Negative Externalities of Consumption

Jun 22, 2024

Lecture Notes: Negative Externalities of Consumption

Introduction

  • Series: Lecture on different types of market failure
  • Topic: Negative externalities of consumption
  • Definition Review: Market failure - When free market equilibrium quantity is greater or less than the socially optimal level of output.

Recap of Previous Lesson

  • Example: Marginal social costs of coal production > Marginal Private costs
  • Outcome: Overallocation of resources towards coal electricity.

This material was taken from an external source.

by 41% and r²SCAN's by 27%. HSE06's changes between metals were off by 17% of the measured changes, within our bar of 50%. HSE06's gap of amorphous InGaZnO₄ is 21% under measured ones, and DD-PBE0's and HISS's are 8 to 9% over."], "members": [{"member": "In:Ga:Zn = 1:0:1, cooled at 10 K/ps", "note": "Over 10 of 14 sites, with a standard error of about 0.10. Those that have it needn't be typical.", "HSE06, relaxed": -0.76}, {"member": "In:Ga:Zn = 2:1:2, cooled at 10 K/ps", "note": "Over 13 of 14 sites, with a standard error of about 0.07.", "HSE06, relaxed": -0.87}, {"member": "In:Ga:Zn = 1:1:1, cooled at 10 K/ps", "note": "Over 32 of 32 sites, with a standard error of about 0.08.", "HSE06, relaxed": -0.82}, {"member": "In:Ga:Zn = 1:2:1, cooled at 10 K/ps", "note": "Over 16 of 16 sites, with a standard error of about 0.11.", "HSE06, relaxed": -0.97}]}, {"quantity": "the mean over sites of the formation energy at charge 0, in eV", "methods_and_checks": ["Plane-wave PAW DFT in our DFT code, in periodic amorphous cells of about 72 metal atoms that a learned potential quenched and r²SCAN relaxed. r²SCAN found the structures, and the hybrids are single points there. DD-PBE0 has 1/ε∞ of exact exchange, and HISS is a double range-separated hybrid. Each site is an O that was chosen at random, apart from its cell's others. \"HSE06, relaxed\" is no single point, but has each structure converged again in HSE06. At each charge DFT relaxed starting structures about the site. Where a first round of those gave a form of the wanted sort, with an even number of electrons, a learned potential proposed more. The lowest form of that sort was taken, which needn't be the lowest in the cell. Where hops were searched, it then settled, step by step, into any lower minimum that it reaches, with its charge kept, over less than 0.2 eV or before any hop. The film wasn't annealed about it. At −2 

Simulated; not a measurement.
{"material": "Nb(110) on BeAl₂O₄(101) (olivine structure)", "family": "metal films on oxides and halides", "design": {"metal": "Nb(110)", "substrate": "BeAl2O4(101)"}, "interface": "Nb(110) on BeAl₂O₄(101) (olivine structure)", "metal_structure": "bcc", "model": "A clean film on a clean face, at 0 K. It is strained to a common cell with at least six of its atoms to a layer, and never to a smaller one or a multiple of that, even where the two lattices match, so it usually meets the face at many different sites. The work of adhesion is the work to part them, or twice the metal's surface energy if that is less. The contact angle follows from it by the Young–Dupré equation.", "method": "r²SCAN+rVV10 with PAW at 450 eV, in the DFT code. The learned potential PET-MAD searched for the face's reconstruction and the film's placing, and DFT relaxed the lowest that it found, with the ceramic's lower half held and the film's outer layers rigid. There is no dipole correction. Each material's crystal and surface energy, and an insulator's band edges, were calculated once beforehand, and aren't among this design's timed runs.", "check_against_measurements": {"summary": "The work of adhesion was compared with published wetting, mostly read at second hand (Harding 1970, Ogino 1973, Li 1992, Gladkikh 2015, and others). Nearly all is of liquid drops, whose works were divided by 0.78, the median ratio of the liquids' measured tensions to the calculated surface energies. On 46 pairs, changes were 0.73 J/m² off, against 0.84 for predicting none, but changes of substrate alone were no better than predicting none, and Fe, Co and Ni on silica came out about 1 J/m² too low. So the least change is supported only for a change of metal. A single contact angle, fitted to all pairs, does better, at 0.60. Pairs that reacted in the laboratory were left out, though some are allowed here, such as Ti on MgO. The angle was not scored, and the height and the barrier are unchecked. Three pairs that were found later, on Y₂O₃ and BaTiO₃, were missed by 0.4 to 0.6 J/m², and leave those figures nearly as they are. Only 16 of the listed crystals were compared, so the rest are unchecked, as are films of Sb, Bi and compounds.", "properties": {"work of adhesion": {"bar": "missed, with an error in a change of 0.73 J/m² where at most 0.45 was allowed, and 73% of signs right where 80% were needed", "least_change_taken_as_resolved": "0.8 J/m²"}}, "failed": {"a work of adhesion's change between two substrates": "an error in a change of 0.68 J/m², against a bar of 0.45 and 0.60 for predicting no change"}}, "work_of_adhesion_J_per_m2": 1.9, "work_to_part_J_per_m2": 1.9, "work_to_part_before_sides_relax_J_per_m2": 3.1, "work_to_part_by_PET_MAD_J_per_m2": 1.46, "given_back_as_sides_relax_J_per_m2": {"film": 0.14, "ceramic": 1.07}, "contact_angle_degrees": 104, "metal_surface_energy_J_per_m2": 2.48, "ceramic_surface_energy_mean_of_both_faces_J_per_m2": 2.5, "first_layer_above_highest_ceramic_atom_angstrom": 1.67, "first_layer_to_nearest_ceramic_atom": {"Nb–Be": {"least_angstrom": 2.41, "mean_angstrom": 3.1, "film_atoms": 15, "film_atoms_near_the_least": 8, "near_means_within_angstrom": 0.35}, "Nb–O": {"least_angstrom": 2.07, "mean_angstrom": 2.57, "film_atoms": 15, "film_atoms_near_the_least": 8, "near_means_within_angstrom": 0.35}, "Nb–Al": {"least_angstrom": 2.81, "mean_angstrom": 3.19, "film_atoms": 15, "film_atoms_near_the_least": 8, "near_means_within_angstrom": 0.35}}, "in_the_top_angstrom_of_a_cell_of_the_bare_face": "2 Be and 4 O", "area_angstrom2": 113.3, "film_principal_strains": [0.0171, -0.0325], "angle_as_laid_between_film_shortest_in_plane_bond_and_face_shortest_repeat_degrees": 28.5, "k_mesh": [5, 2, 1], "electron_barrier_with_HSE06_edges_eV": 4.03, "ceramic_HSE06_gap_on_its_mesh_eV": 8.39, "barrier_range_over_the_middle_atoms_eV": 0.48, "barrier_definition": "The bulk's HSE06 conduction edge, lined up on the electrostatic potential at the slab's middle atoms, less the slab's r²SCAN+rVV10 Fermi level. The range is the span of those atoms' line-ups. That span is between single sites of a thin, relaxed slab, and isn't the mean's error. In 173 test designs the innermost atoms alone moved the mean by at most about 0.25 eV.", "bulk_HSE06_and_r2SCAN_edges_seconds_on_16_CPUs": 66, "crystals": ["BeAl₂O₄ is indexed in Pnma, with a = 9.386 Å, b = 5.464 Å, c = 4.415 Å, as DFT relaxed it. It started from the Crystallography Open Database's entry 9005861, which PET-MAD relaxed first."], "structure_relaxed_by_PET_MAD": {"cell_angstrom": [[0.0, 5.464, 0.0], [-20.745, 0.0, 0.0], [0.0, 0.0, 31.643]], "elements": ["Be", "Be", "O", "O", "O", "O", "Be", "Be", "O", "O", "O", "O", "Al", "Al", "Al", "Al", "O", "O", "O", "O", "O", "O", "O", "O", "Al", "Al", "Al", "Al", "Al", "Al", "Al", "Al", "O", "O", "O", "O", "O", "O", "O", "O",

Today's Focus: Negative Externalities of Consumption

Definition

  • Negative externality of consumption: Private benefits of consumers > Social benefits of consumption
    • Spillover Costs: Costs borne by society as a whole.

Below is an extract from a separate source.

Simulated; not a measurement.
{"formula": "AlF3", "space_group": "R-3c", "property": "a dopant's or impurity's charge states, levels and formation energy", "of": {"defect": "interstitial Si"}, "series": ["Guests between the atoms in AlF3 (R-3c)", "Si between the atoms in different crystals"], "results": {"r²SCAN": {"method": {"name": "r²SCAN supercell at one k-point, searched from several starting structures in PBEsol, corrected for its size, and set against HSE06's band edges, with the energies of the states that are stable or nearly so from a larger supercell of 152 atoms", "program": "VASP 6.6.1 for the supercells and the alignment of the band edges, and our DFT code for the host's permittivities, gap in HSE06 and competing phases, with our own scripts for the search, the relaxations and the size correction", "known_error": "As it's run here, against 10 measured levels of interstitials (all in Si or Ge), this method was 0.08 eV off on average, or 7% of the gap (18% at worst), where guessing mid-gap is 27% off. Any that it didn't find in the gap (2) count as at its edge. That passed our mark. The tests of the method as it's run here weren't blind: the calculation, and our rules for which values count, were refined after results on those cases had been seen, though nothing was fitted to them. Formation energies were checked only for 8 interstitial 3d metals in Si, and were 0.43 eV (16%) from measured ones on average, and mostly too low.", "formation_energies": "They are VASP's, all lowered by 0.07 eV, which is our DFT code's difference from it on single points at a charge of +2, each with its own elements. That is because VASP's PAW files here are lighter. At a charge of +4 the shifted energy still lies about 0.52 eV above our DFT code's."}, "values": {"host_band_gap_in_HSE06_eV": 10.52, "stable_charges": null, "transition_levels": [{"charges": "+4/+2", "above_valence_band_eV": null, "below_conduction_band_eV": null}, {"charges": "+2/0", "above_valence_band_eV": 6.34, "below_conduction_band_eV": 4.18}, {"charges": "0/-1", "above_valence_band_eV": 8.63, "below_conduction_band_eV": 1.89}, {"charges": "-1/-2", "above_valence_band_eV": 9.55, "below_conduction_band_eV": 0.97}], "formation_energy_with_fermi_level_at_valence_band_top_eV": {"+4": null, "+3": -8.55, "+2": -5.61, "+1": 0.96, "0": 7.07, "-1": 15.69, "-2": 25.24}, "formation_energy_with_fermi_level_in_mid_gap_eV": 4.9, "growth_for_these_energies": {"favours_the_defect": "most", "chemical_potentials_from_elements_at_0_K_eV": {"Si": 0.0}, "in_equilibrium_with": ["elemental Si"]}, "unpaired_electrons": {"+4": 0, "+2": 0, "0": 0, "-1": 1, "-2": 0}, "capture_of_a_carrier": {"charge_before": 0, "captures": "hole", "zero_phonon_line_eV": 6.11, "relaxation_energy_eV": 1.88, "mean_phonon_energy_meV": null, "huang_rhys_factor": null, "classical_barrier_to_nonradiative_capture_eV": null, "emission_peak_if_radiative_eV": 4.23, "emission_width_at_300_K_eV": 0.9}}, "bader_charges": {"method": "Bader's partition of r²SCAN's density in our DFT code, on VASP's structures and spins, in units of e. They are usually much smaller than formal charges.", "by_the_cell's_charge": {"+4": {"guest": 3.43, "nearest_neighbours": [{"element": "F", "count": 6, "mean_charge": -0.88, "in_the_perfect_crystal": -0.89}]}, "+2": {"guest": 1.65, "nearest_neighbours": [{"element": "F", "count": 9, "mean_charge": -0.88, "in_the_perfect_crystal": -0.89}]}, "0": {"guest": 0.25, "nearest_neighbours": [{"element": "F", "count": 1, "mean_charge": -0.88, "in_the_perfect_crystal": -0.89}]}, "−1": {"guest": -0.43, "nearest_neighbours": [{"element": "F", "count": 1, "mean_charge": -0.9, "in_the_perfect_crystal": -0.89}]}, "−2": {"guest": -1.1, "nearest_neighbours": [{"element": "F", "count": 1, "mean_charge": -0.91, "in_the_perfect_crystal": -0.89}]}}}, "second_code": {"method": "Our DFT code repeated the stable states in r²SCAN as single points on VASP's structures and spins, with its own PAW files and its own energies of the elements. It then searched each for a lower electronic state, with the spin free and the atoms held. The structures, the band edges, any change in a larger supercell and any hydrogen-like estimate are taken from the first calculation, so those aren't checked.", "levels_above_valence_band": {"(+2/0)": {"VASP_eV": 6.34, "dft_eV": 6.31, "difference_as_percent_of_the_gap": -0.3}, "(0/−1)": {"VASP_eV": 8.63, "dft_eV": 8.64, "difference_as_percent_of_the_gap": 0.2}, "(−1/−2)": {"VASP_eV": 9.55, "dft_eV": 9.55, "difference_as_percent_of_the_gap": 0.1}}, "formation_energy_from_the_elements_in_mid_gap": {"VASP_eV": 4.98, "dft_eV": 4.9, "difference_as_percent": -1.5}, "search_by_charge": {"+4": "It found no state more than 0.05 eV lower.", "+2": "It found no state more than 0.05 eV lower.", "0": "It found no state more than 0.05 eV lower.", "−1": "It found no state more than 0.05 eV lower.", "−2": "It found no state more than 0.05 eV lower."}}, "g0w0": {"method": "Our DFT code ran G₀W₀ from r²SCAN, without spin–orbit coupling, on the host's own cell, with a k-mesh of 3×3×3, and on the defect's closed shells, with the supercell's 64 sites and one k-point. A closed shell's quasiparticle gives the level with the atoms held, and our own code corrects that for the cell's size, taking its charge as a point. VASP's energy of the relaxation that follows is added where an electron leaves, and subtracted where one arrives. A level that takes several electrons at once is the mean of its steps. These levels weren't converged in the cell's size or checked against measurements, and a d or f level can depend strongly on the functional from which G₀W₀ starts.", "host's_gap_eV": 13.68, "levels": {"(+2/0)": {"r²SCAN's_level_as_percent_of_HSE06's_gap": 60, "G₀W₀'s_level_above_its_valence_band_eV": 8.06, "as_percent_of_its_gap": 59, "steps": [{"from_charge": 2, "to_charge": 1, "G₀W₀'s_level_with_the_atoms_held_eV": 10.22, "r²SCAN's_relaxation_energy_eV": 1.9, "change_in_a_larger_supercell_eV": -0.04}, {"from_charge": 0, "to_charge": 1, "G₀W₀'s_level_with_the_atoms_held_eV": 6.12, "r²SCAN's_relaxation_energy_eV": 1.88, "change_in_a_larger_supercell_eV": -0.16}]}, "(0/−1)": {"r²SCAN's_level_as_percent_of_HSE06's_gap": 82, "G₀W₀'s_level_above_its_valence_band_eV": 10.61, "as_percent_of_its_gap": 78, "steps": [{"from_charge": 0, "to_charge": -1, "G₀W₀'s_level_with_the_atoms_held_eV": 12.24, "r²SCAN's_relaxation_energy_eV": 1.43, "change_in_a_larger_supercell_eV": -0.2}]}, "(−1/−2)": {"r²SCAN's_level_as_percent_of_HSE06's_gap": 91, "G₀W₀'s_level_above_its_valence_band_eV": 11.54, "as_percent_of_its_gap": 84, "steps": [{"from_charge": -2, "to_charge": -1, "G₀W₀'s_level_with_the_atoms_held_eV": 9.08, "r²SCAN's_relaxation_energy_eV": 2.36, "change_in_a_larger_supercell_eV": 0.1}]}}}}, "HSE06": {"method": {"name": "HSE06 supercell at one k-point, with the atoms relaxed from where r²SCAN left them after a search in PBEsol, and also from where the other hybrid did, and corrected for its size, with r²SCAN's changes of energy in a larger supercell of 152 atoms", "program": "Our DFT code, after the semilocal runs in VASP 6.6.1, with our own scripts for the search, the relaxations and the size correction", "known_error": "As it's run here, against 9 measured levels of interstitials (all in Si or Ge), this method was 0.13 eV off on average, or 12% of the gap (28% at worst), where guessing mid-gap is 26% off. Any that it didn't find in the gap (2) count as at its edge. That missed our pass mark, since it lacked over a fifth of the levels. It gave no value for 1 more. The tests of the method as it's run here weren't blind: the calculation, and our rules for which values count, were refined after results on those cases had been seen, though nothing was fitted to them."}, "values": {"host_band_gap_eV": 10.54, "stable_charges": null, "transition_levels": [{"charges": "+4/+2", "above_valence_band_eV": null, "below_conduction_band_eV": null}, {"charges": "+2/0", "above_valence_band_eV": 6.32, "below_conduction_band_eV": 4.21}, {"charges": "0/-1", "above_valence_band_eV": 8.68, "below_conduction_band_eV": 1.85}, {"charges": "-1/-2", "above_valence_band_eV": 9.48, "below_conduction_band_eV": 1.05}]}}, "DD-RSH-CAM": {"method": {"name": "DD-RSH-CAM supercell at one k-point, with the atoms relaxed from where r²SCAN left them after a search in PBEsol, and also from where the other hybrid did, and corrected for its size, with r²SCAN's changes of energy in a larger supercell of 152 atoms", "program": "Our DFT code, after the semilocal runs in VASP 6.6.1, with our own scripts for the search, the relaxations and the size correction", "known_error": "As it's run here, against 9 measured levels of interstitials (all in Si or Ge), this method was 0.23 eV off on average, or 20% of the gap (54% at worst), and mostly too high, where guessing mid-gap is 26% off. Any that it didn't find in the gap (2) count as at its edge. That missed our pass mark, since it lacked over a fifth of the levels. It gave no value for 1 more. The tests of the method as it's run here weren't blind: the calculation, and our rules for which values count, were refined after results on those cases had been seen, though nothing was fitted to them."}, "values": {"host_band_gap_eV": 15.52, "stable_charges": null, "transition_levels": [{"charges": "+4/+2", "above_valence_band_eV": null, "below_conduction_band_eV": null}, {"charges": "+2/0", "above_valence_band_eV": 9.45, "below_conduction_band_eV": 6.06}, {"charges": "0/-1", "above_valence_band_eV": 12.01, "below_conduction_band_eV": 3.51}, {"charges": "-1/-2", "above_valence_band_eV": 13.26, "below_conduction_band_eV": 2.26}]}}}, "agreement": "This defect has no settled list of stable charges in r²SCAN, HSE06 or DD-RSH-CAM, so the functionals aren't compared on those, or on whether it has donor or acceptor levels. Of the levels that can be compared, (−1/−2) differs most: r²SCAN, HSE06 and DD-RSH-CAM put it 91%, 90% and 85% of the way up their gaps, and differ by 6% of the gap. Levels that aren't settled in r²SCAN, HSE06 and DD-RSH-CAM are left out of this comparison, and may differ more. These results aren't independent: the hybrids start from r²SCAN's structures and spins, or from each other's, and try no other charge, and r²SCAN takes HSE06's band edges.", "formation_energy_from_the_elements_in_mid_gap": {"about": "The guest comes from its element at 0 K, and any atom that it replaces returns to its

Example: Alcohol Consumption in Tourist Destinations

  • Scenario: British tourists consuming alcohol in Greek islands.
  • Spillover Costs: Impacts on local communities
    • Vandalism, crime, traffic accidents, increased need for police/emergency services, noise pollution.

Graphical Analysis

  • Demand (MPB): Marginal Private Benefit (enjoyment by tourists)
    • High Private Benefit: Tourists on vacation.
  • Supply (MSC): Marginal Social Costs of alcohol consumption.
  • Equilibrium: Where MPB = MSC without government intervention
    • Private Benefit > Social Benefit: Overconsumption at equilibrium quantity (Qe).

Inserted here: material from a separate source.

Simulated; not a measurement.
{"material": "P4/mmm Sr₂Nb₅O₉(001) on P6₃/m Si₃N₄(10-10)", "family": "metals on semiconductors and insulators", "design": {"substrate": "Si3N4", "film": "Sr2Nb5O9", "fit": 1}, "method": "One abrupt interface between two stoichiometric slabs in vacuum, at 0 K, with the film strained to the substrate. Each crystal was relaxed beforehand in r²SCAN+rVV10 in VASP. The learned potential PET-MAD ranked its faces and endings, and with D3 chose the arrangement, and but for a ferromagnet set the film's thinning and inner displacements and each slab's far face, which DFT holds as they are. r²SCAN+rVV10 in our DFT code (PAW, 480 eV, dipole correction) relaxed up to 6 Å on each side of the interface, and the same atoms of each slab alone, for up to three pairs of endings. The values are those of the pair with the highest work of separation less what its two cuts cost in the potential. Band edges are those of the unstrained bulk crystals in HSE06, plus any spin–orbit shift from r²SCAN in VASP, lined up by the atoms' potentials in each slab's middle, and followed to the interface along any field there.", "check_against_measurements": {"summary": "The barriers were compared with published measurements on 249 pairs, whatever face was measured and with a pair's two barriers related by its measured gap, and were 0.45 eV off for electrons and 0.53 for holes (root mean square), with the largest misses on wide gaps. Their differences between two substrates under one metal beat predicting none, though for electrons only narrowly without the gaps of over 5 eV, but those between two metals on one substrate didn't: they were 0.44 eV off against 0.38, though 70% of those measured at 0.2 eV or more had the right sign. The works were compared with those of 62 pairs, mostly from liquid drops on ceramics or glass and then raised by 28% (the median by which the solid metals' calculated surface energies exceed their liquids' measured surface tensions), and were 0.76 J/m² too high on average, most of all on nitrides, SiC and diamond, and their differences were worse than predicting none (1.04 against 0.54 J/m²). The dipole is unchecked. Where two metals' barriers were calculated to differ by 0.65 eV or more, the measured difference was typically a third of that, so a ranking of metals is the calculation's, and may not hold in real contacts. The 25 electron barriers that were calculated at 0.6 eV or less, with 1.5 eV or more for holes, were 0.5 eV too low on average. About a fifth of the library was added after this comparison: most of its magnets, ordered alloys and semimetals, every crystal of over 24 atoms, and those with Pr, Nd or a noble gas. Eleven electron barriers with those metals, seven of them Cr's, were then 0.77 eV off, or 0.43 without Cr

Identifying Spillover Costs

  • Social Benefits (MSB): Benefit to society < Private Benefit.
  • External Costs: Difference between MPB and MSB
    • Represented as the distance on the graph.
  • Socially Optimal Consumption (Qso): Intersection of MSC and MSB
    • Outcome: Reduces external costs.

Government Intervention: Corrective Tax

  • Purpose: To reduce consumption to socially optimal level (Qso).
  • Mechanism: Tax on alcohol
    • Impact: Decreases supply, raises price, lowers quantity consumed.

Broader Examples

  • Cigarettes: Negative spillover costs on nonsmokers
  • General Principle: Overallocation of resources when private benefits lead consumption decisions.

Welfare Analysis

  • Without Tax: Overconsumption at Qe, Price Pe
    • Welfare Loss: Triangle representing deadweight loss due to overconsumption
  • With Tax: Supply shifts left, reduces welfare loss, aligns quantity with Qso.

Conclusion

  • Negative Externalities of Consumption: Addressed by corrective taxes, aligning private consumption with social optimal levels.
  • Next Topics: Positive externalities of production and consumption.